◆ Assigned task: This exercise needs the listing below duplicated exactly.

◆ Exercise data:
_____

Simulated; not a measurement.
{"formula": "SrCa12Ag6", "space_group": "Im-3", "property": "orbital make-up of the electronic states", "method": {"name": "r²SCAN, with Löwdin's projections of the states", "program": "our DFT code", "known_error": "In our tests on 61 crystals, our DFT code and VASP agreed within 0.05 eV on a centre and 1 point on a share nine times in ten, but another choice of orbitals often changes a share by 10 to 60% of itself, and typically moves a centre by 0.1 eV, or by 0.3 for an early metal's d and 0.7 for a metal's p."}, "notes": ["Our DFT code projects the states on free atoms' orbitals, made orthogonal by Löwdin's method, and our own script averages over energy, so counts and shares are approximate.", "A shell's centre is the mean energy of the middle 80% of its filled states, over all its element's atoms, and its marks are the means around their 10% and 90% points. Its count includes its share of the bonds, so a formally empty shell has one too.", "Energies are from the Fermi level, and states are counted down to −12 eV. A shell may have gaps between its marks, so its centre is a mean and needn't be a level. Weight in a distant band can pull a mark far out, and the centre too.", "Densities of states are of both spins, and are converged to about 5%, except beside narrow peaks and in dips. Those at the Fermi level are averaged over about 0.1 eV, so beside a steep edge they take in its tail.", "The empty d shells of Sr and Ca are projected on for the shares, and not for the counts.", "The d shells of Sr and Ca are wide enough to take in part of the neighbours' states, so their weight at the Fermi level can be too high."], "caution": "Some of these results are doubtful; see the notes after them.", "values": {"filled_shells": {"Ag 4d": {"electrons_per_atom": 9.9, "centre_eV": -5.16, "lower_mark_eV": -5.8, "upper_mark_eV": -4.7}}, "states_at_the_fermi_level_per_eV_per_atom": 0.63, "mean_states_per_eV_per_atom_in_ranges_from_the_fermi_level": {"−1.5 to 0 eV": 0.54, "−0.3 to 0 eV": 0.56, "0 to 0.3 eV": 0.83, "0 to 1.5 eV": 1.05}, "shares_at_the_fermi_level_percent": {"Ca 3d": 49, "Sr 4d": 8, "Ag 4d": 1, "the rest": 43}, "states_at_the_fermi_level_per_eV_per_atom_of_its_element": {"Sr 4d": 0.92, "Ca 3d": 0.49, "Ag 4d": 0.022}}, "structure": {"cell": {"a": 10.898}, "sites": [["Sr", "2a", 0, 0, 0], ["Ca", "24g", 0, 0.1842, 0.3073], ["Ag", "12e", 0.1249, 0, 0.5]], "relaxed_in": "r²SCAN", "starting_structure": "a calculated one from the Alexandria database"}, "ground_state": {"method": "r²SCAN", "program": "our DFT code", "energy_above_hull_meV_per_atom": 67, "magnetic_order": "none"}, "notes_on_the_results": {"notes": ["Within 1.5 eV of the Fermi level the density of states, per eV and atom and averaged over about 0.1 eV, is highest (1.38) at +0.65 eV. Within 1.5 eV of the Fermi level it is lowest (0.22) at −1.15 eV.", "The rest of the states lies in shells that aren't named, such as most elements' outer s, or in no orbital, as between the atoms. At the Fermi level it is so large that the named shells are a poor description. Most metals' empty p shells aren't projected on, so their neighbours' counts and shares take in part of that weight."]}, "run_times": {"this_property": ["Our DFT code, r²SCAN single point with density of states, 2 runs (19 atoms, 5×5×5 k-mesh, 9×9×9 k-mesh for the density of states): 59 to 67 s each on 16 vCPUs (Intel Xeon).", "Of these, the runs added for the analysis of the shells (methods run: r²SCAN) used 18 vCPU-minutes.", "Of these, the runs added for the analysis of the Fermi level (methods run: r²SCAN) used 16 vCPU-minutes.", "A calculation may also rest on runs that weren't added for it."]}}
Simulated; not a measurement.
{"formula": "BaTiO3", "space_group": "C2/c", "property": "electric field gradients and quadrupole couplings", "method": {"name": "r²SCAN", "program": "dft", "known_error": "In our tests on 74 crystals, 83 quadrupole couplings of various elements lay typically 10% from the measured ones, and within 25% four times in five, though small ones can be far off."}, "notes": ["The gradients are for atoms at rest. Vzz is the tensor's principal value of largest size. A coupling is the size of eQVzz/h, for the isotope's tabulated quadrupole moment Q (Stone, IAEA, INDC(NDS)-0833, 2021). A site's number counts its element's sites in the structure's order.", "The remaining notes are on the crystal's structure and ground state.", "The crystal lies 136 meV per atom above another structure of this formula, a measured one (COD 9016624) in space group R3m.", "In a wide-gap oxide of Ti, V, Nb, Ta, Mo or W, the gap in r²SCAN is typically 0 to 15% below the measured edge of absorption, by our tests."], "structure": {"cell": {"a": 10.961, "b": 11.136, "c": 5.172, "beta": 91}, "sites": [["Ba", "8f", 0.2194, 0.115, 0.3095], ["Ti", "4e", 0, 0.4298, 0.25], ["Ti", "4e", 0, 0.7903, 0.25], ["O", "8f", 0.0644, 0.2905, 0.4689], ["O", "8f", 0.1084, 0.4695, 0.9721], ["O", "8f", 0.1294, 0.117, 0.8328]], "relaxed_in": "r²SCAN", "starting_structure": "a calculated one from the Alexandria database"}, "values": {"sites": {"Ba": {"Vzz_1e21_V_per_m2": 14.7, "asymmetry": 0.68, "isotope": "137Ba", "quadrupole_coupling_size_MHz": 83.7, "highest_NQR_line_MHz": 45.0}, "Ti1": {"Vzz_1e21_V_per_m2": -5.16, "asymmetry": 0.18, "Vzz_axis": "at 31° to its shortest bond (to O)", "isotope": "49Ti", "quadrupole_coupling_size_MHz": 30.8, "highest_NQR_line_MHz": 6.58}, "Ti2": {"Vzz_1e21_V_per_m2": -5.11, "asymmetry": 0.19, "Vzz_axis": "at 57° to its shortest bond (to O)", "isotope": "49Ti", "quadrupole_coupling_size_MHz": 30.5, "highest_NQR_line_MHz": 6.51}, "O1": {"Vzz_1e21_V_per_m2": -2.23, "asymmetry": 0.71, "isotope": "17O", "quadrupole_coupling_size_MHz": 1.38, "highest_NQR_line_MHz": 0.383}, "O2": {"Vzz_1e21_V_per_m2": 1.88, "asymmetry": 0.76, "isotope": "17O", "quadrupole_coupling_size_MHz": 1.16, "highest_NQR_line_MHz": 0.32}, "O3": {"Vzz_1e21_V_per_m2": -1.12, "asymmetry": 0.44, "isotope": "17O", "quadrupole_coupling_size_MHz": 0.696, "highest_NQR_line_MHz": 0.202}}}, "measured": ["Measured on BaTiO3 (P4mm): quadrupole coupling 2.8 MHz (for Ba, for ¹³⁷Ba, at room temperature)."], "ground_state": {"method": "r²SCAN", "program": "dft", "energy_above_hull_meV_per_atom": 136, "magnetic_order": "none"}, "run_times": {"this_property": ["r²SCAN single point with electric field gradients (20 atoms, 128 k-points): 8 s on 16 vCPUs (AMD EPYC)."]}}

_____

◆ Problem solution:
Simulated; not a measurement.
{"formula": "SrCa12Ag6", "space_group": "Im-3", "property": "orbital make-up of the electronic states", "method": {"name": "r²SCAN, with Löwdin's projections of the states", "program": "our DFT code", "known_error": "In our tests on 61 crystals, our DFT code and VASP agreed within 0.05 eV on a centre and 1 point on a share nine times in ten, but another choice of orbitals often changes a share by 10 to 60% of itself, and typically moves a centre by 0.1 eV, or by 0.3 for an early metal's d and 0.7 for a metal's p."}, "notes": ["Our DFT code projects the states on free atoms' orbitals, made orthogonal by Löwdin's method, and our own script averages over energy, so counts and shares are approximate.", "A shell's centre is the mean energy of the middle 80% of its filled states, over all its element's atoms, and its marks are the means around their 10% and 90% points. Its count includes its share of the bonds, so a formally empty shell has one too.", "Energies are from the Fermi level, and states are counted down to −12 eV. A shell may have gaps between its marks, so its centre is a mean and needn't be a level. Weight in a distant band can pull a mark far out, and the centre too.", "Densities of states are of both spins, and are converged to about 5%, except beside narrow peaks and in dips. Those at the Fermi level are averaged over about 0.1 eV, so beside a steep edge they take in its tail.", "The empty d shells of Sr and Ca are projected on for the shares, and not for the counts.", "The d shells of Sr and Ca are wide enough to take in part of the neighbours' states, so their weight at the Fermi level can be too high."], "caution": "Some of these results are doubtful; see the notes after them.", "values": {"filled_shells": {"Ag 4d": {"electrons_per_atom": 9.9, "centre_eV": -5.16, "lower_mark_eV": -5.8, "upper_mark_eV": -4.7}}, "states_at_the_fermi_level_per_eV_per_atom": 0.63, "mean_states_per_eV_per_atom_in_ranges_from_the_fermi_level": {"−1.5 to 0 eV": 0.54, "−0.3 to 0 eV": 0.56, "0 to 0.3 eV": 0.83, "0 to 1.5 eV": 1.05}, "shares_at_the_fermi_level_percent": {"Ca 3d": 49, "Sr 4d": 8, "Ag 4d": 1, "the rest": 43}, "states_at_the_fermi_level_per_eV_per_atom_of_its_element": {"Sr 4d": 0.92, "Ca 3d": 0.49, "Ag 4d": 0.022}}, "structure": {"cell": {"a": 10.898}, "sites": [["Sr", "2a", 0, 0, 0], ["Ca", "24g", 0, 0.1842, 0.3073], ["Ag", "12e", 0.1249, 0, 0.5]], "relaxed_in": "r²SCAN", "starting_structure": "a calculated one from the Alexandria database"}, "ground_state": {"method": "r²SCAN", "program": "our DFT code", "energy_above_hull_meV_per_atom": 67, "magnetic_order": "none"}, "notes_on_the_results": {"notes": ["Within 1.5 eV of the Fermi level the density of states, per eV and atom and averaged over about 0.1 eV, is highest (1.38) at +0.65 eV. Within 1.5 eV of the Fermi level it is lowest (0.22) at −1.15 eV.", "The rest of the states lies in shells that aren't named, such as most elements' outer s, or in no orbital, as between the atoms. At the Fermi level it is so large that the named shells are a poor description. Most metals' empty p shells aren't projected on, so their neighbours' counts and shares take in part of that weight."]}, "run_times": {"this_property": ["Our DFT code, r²SCAN single point with density of states, 2 runs (19 atoms, 5×5×5 k-mesh, 9×9×9 k-mesh for the density of states): 59 to 67 s each on 16 vCPUs (Intel Xeon).", "Of these, the runs added for the analysis of the shells (methods run: r²SCAN) used 18 vCPU-minutes.", "Of these, the runs added for the analysis of the Fermi level (methods run: r²SCAN) used 16 vCPU-minutes.", "A calculation may also rest on runs that weren't added for it."]}}
Simulated; not a measurement.
{"formula": "BaTiO3", "space_group": "C2/c", "property": "electric field gradients and quadrupole couplings", "method": {"name": "r²SCAN", "program": "dft", "known_error": "In our tests on 74 crystals, 83 quadrupole couplings of various elements lay typically 10% from the measured ones, and within 25% four times in five, though small ones can be far off."}, "notes": ["The gradients are for atoms at rest. Vzz is the tensor's principal value of largest size. A coupling is the size of eQVzz/h, for the isotope's tabulated quadrupole moment Q (Stone, IAEA, INDC(NDS)-0833, 2021). A site's number counts its element's sites in the structure's order.", "The remaining notes are on the crystal's structure and ground state.", "The crystal lies 136 meV per atom above another structure of this formula, a measured one (COD 9016624) in space group R3m.", "In a wide-gap oxide of Ti, V, Nb, Ta, Mo or W, the gap in r²SCAN is typically 0 to 15% below the measured edge of absorption, by our tests."], "structure": {"cell": {"a": 10.961, "b": 11.136, "c": 5.172, "beta": 91}, "sites": [["Ba", "8f", 0.2194, 0.115, 0.3095], ["Ti", "4e", 0, 0.4298, 0.25], ["Ti", "4e", 0, 0.7903, 0.25], ["O", "8f", 0.0644, 0.2905, 0.4689], ["O", "8f", 0.1084, 0.4695, 0.9721], ["O", "8f", 0.1294, 0.117, 0.8328]], "relaxed_in": "r²SCAN", "starting_structure": "a calculated one from the Alexandria database"}, "values": {"sites": {"Ba": {"Vzz_1e21_V_per_m2": 14.7, "asymmetry": 0.68, "isotope": "137Ba", "quadrupole_coupling_size_MHz": 83.7, "highest_NQR_line_MHz": 45.0}, "Ti1": {"Vzz_1e21_V_per_m2": -5.16, "asymmetry": 0.18, "Vzz_axis": "at 31° to its shortest bond (to O)", "isotope": "49Ti", "quadrupole_coupling_size_MHz": 30.8, "highest_NQR_line_MHz": 6.58}, "Ti2": {"Vzz_1e21_V_per_m2": -5.11, "asymmetry": 0.19, "Vzz_axis": "at 57° to its shortest bond (to O)", "isotope": "49Ti", "quadrupole_coupling_size_MHz": 30.5, "highest_NQR_line_MHz": 6.51}, "O1": {"Vzz_1e21_V_per_m2": -2.23, "asymmetry": 0.71, "isotope": "17O", "quadrupole_coupling_size_MHz": 1.38, "highest_NQR_line_MHz": 0.383}, "O2": {"Vzz_1e21_V_per_m2": 1.88, "asymmetry": 0.76, "isotope": "17O", "quadrupole_coupling_size_MHz": 1.16, "highest_NQR_line_MHz": 0.32}, "O3": {"Vzz_1e21_V_per_m2": -1.12, "asymmetry": 0.44, "isotope": "17O", "quadrupole_coupling_size_MHz": 0.696, "highest_NQR_line_MHz": 0.202}}}, "measured": ["Measured on BaTiO3 (P4mm): quadrupole coupling 2.8 MHz (for Ba, for ¹³⁷Ba, at room temperature)."], "ground_state": {"method": "r²SCAN", "program": "dft", "energy_above_hull_meV_per_atom": 136, "magnetic_order": "none"}, "run_times": {"this_property": ["r²SCAN single point with electric field gradients (20 atoms, 128 k-points): 8 s on 16 vCPUs (AMD EPYC)."]}}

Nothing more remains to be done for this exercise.